Ms O'CONNOR (Clark - Leader of the Greens) - Madam Deputy Speaker, a couple of weeks ago I received a really poignant email from Mr Peter Tywell, who lives up the valley. I am going to read it to the House now. I am really pleased that the Minister for Resources, and in fact the minister for Water, is in the Chamber tonight. I am sure that Mr Tywell is glad that you are here too, Mr Barnett.
Dear Ms O'Connor,
I am an elderly man who likes to fly-fish. Yesterday I was fishing the Tyenna River, which I know very well. The Tyenna is regarded by most fly-fishing people as being the premier stream in southern Tasmania, or at least it was.

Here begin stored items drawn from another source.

Crystal record: Ca3InN (Pm-3m)

Ca3InN was built from Ca3GaN (Pm-3m) by replacing Ga by In.

Method
Our DFT code relaxed the cell in r2SCAN, with our DFT code's soft PAW datasets, plane waves to 500 eV, Gaussian smearing of 0.1 eV. A copy was also relaxed with the hybrid HSE06 (our DFT code).

Computing times, on virtual CPUs of a shared AMD EPYC server
Method | k-points | One run
r2SCAN (our DFT code) | 8×8×8 | 25 s on 1 CPU
r2SCAN+D3(BJ) (VASP) | 8×8×8 | not given
HSE06 (our DFT code) | 7×7×7 | 34 s on 4 CPUs
One run is the wall time to compute the 5-atom cell from scratch, at fixed geometry with those k-points, plus any analysis of its bands, orbitals and charges, which differs between methods.

The plasma energy is the unscreened one, from the bands' slopes on the Fermi surface, which was sampled on a fine grid of its own, and not on the k-mesh. It is not the plasmon's energy, which is shifted by transitions between bands. Among metals that have been measured, Drude fits to optical data mostly come within 10% of such values for simple and noble metals. They are up to about 40% lower for transition metals and their compounds, and lower still for strongly correlated ones. The resistivity is only the part that phonons cause in a perfect, ordered crystal, by the Boltzmann equation with harmonic phonons and no thermal expansion. ABINIT's is scaled to our DFT code's PBEsol plasma energy. In tests, half of 74 compounds measured 1.1 to 2 times r2SCAN's value, or 1.2 to 2.1 times PBEsol's, in part from their defects. A quarter measured more, carbides often several times as much, and a few about a third less than was computed. HSE06 tends to make a metal's bands too wide and its moments too large, so a GGA is often nearer to measurement.

Structure
data_Ca3InN
_symmetry_space_group_name_H-M 'Pm-3m'
_symmetry_Int_Tables_number 221
_cell_length_a 4.924
_cell_length_b 4.924
_cell_length_c 4.924
_cell_angle_alpha 90
_cell_angle_beta 90
_cell_angle_gamma 90
loop_
_atom_site_label
_atom_site_fract_x
_atom_site_fract_y
_atom_site_fract_z
N1 0.5 0.5 0.5
Ca1 0 0.5 0.5
In1 0 0 0

Properties
Formation energy (eV/atom): r2SCAN gives −0.775, HSE06 gives −0.606
Volume per atom (Å³): r2SCAN gives 23.88, HSE06 gives 24.12
Resistivity from phonons at 300 K (mean over directions), in μΩ cm: r2SCAN gives 27.3
Drude plasma energy (mean over directions), in eV: r2SCAN gives 3.79

It has no band gap in r2SCAN, and the states at the Fermi level are mainly In p. It has none in HSE06 either. In ABINIT, PBEsol gives a resistivity from phonons at 300 K (mean over directions) of 34.7 μΩ cm (while in our DFT code it gives 31.0 μΩ cm).

Stability
At 0 K, r2SCAN finds no imaginary vibration in a supercell of 135 atoms.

Over recent years I have noticed a steady decline in the health of the river. Some of this can be attributed to clear-felling of plantation timber by Norske Skog, but I don't believe that is the whole story. I am observing increasing levels of turbidity and sullying, even in levels of relatively low flow. There are also disturbing growths of algae and slime on the substrate.
My records indicate a decline in the trout population, as manifested in my catch rates. I am quite capable with a fly rod. Remember that trout can only inhabit clean, cool and well-oxygenated water. In that they are the canaries of the waterways. So far this year I have not seen one platypus, which is also really disturbing.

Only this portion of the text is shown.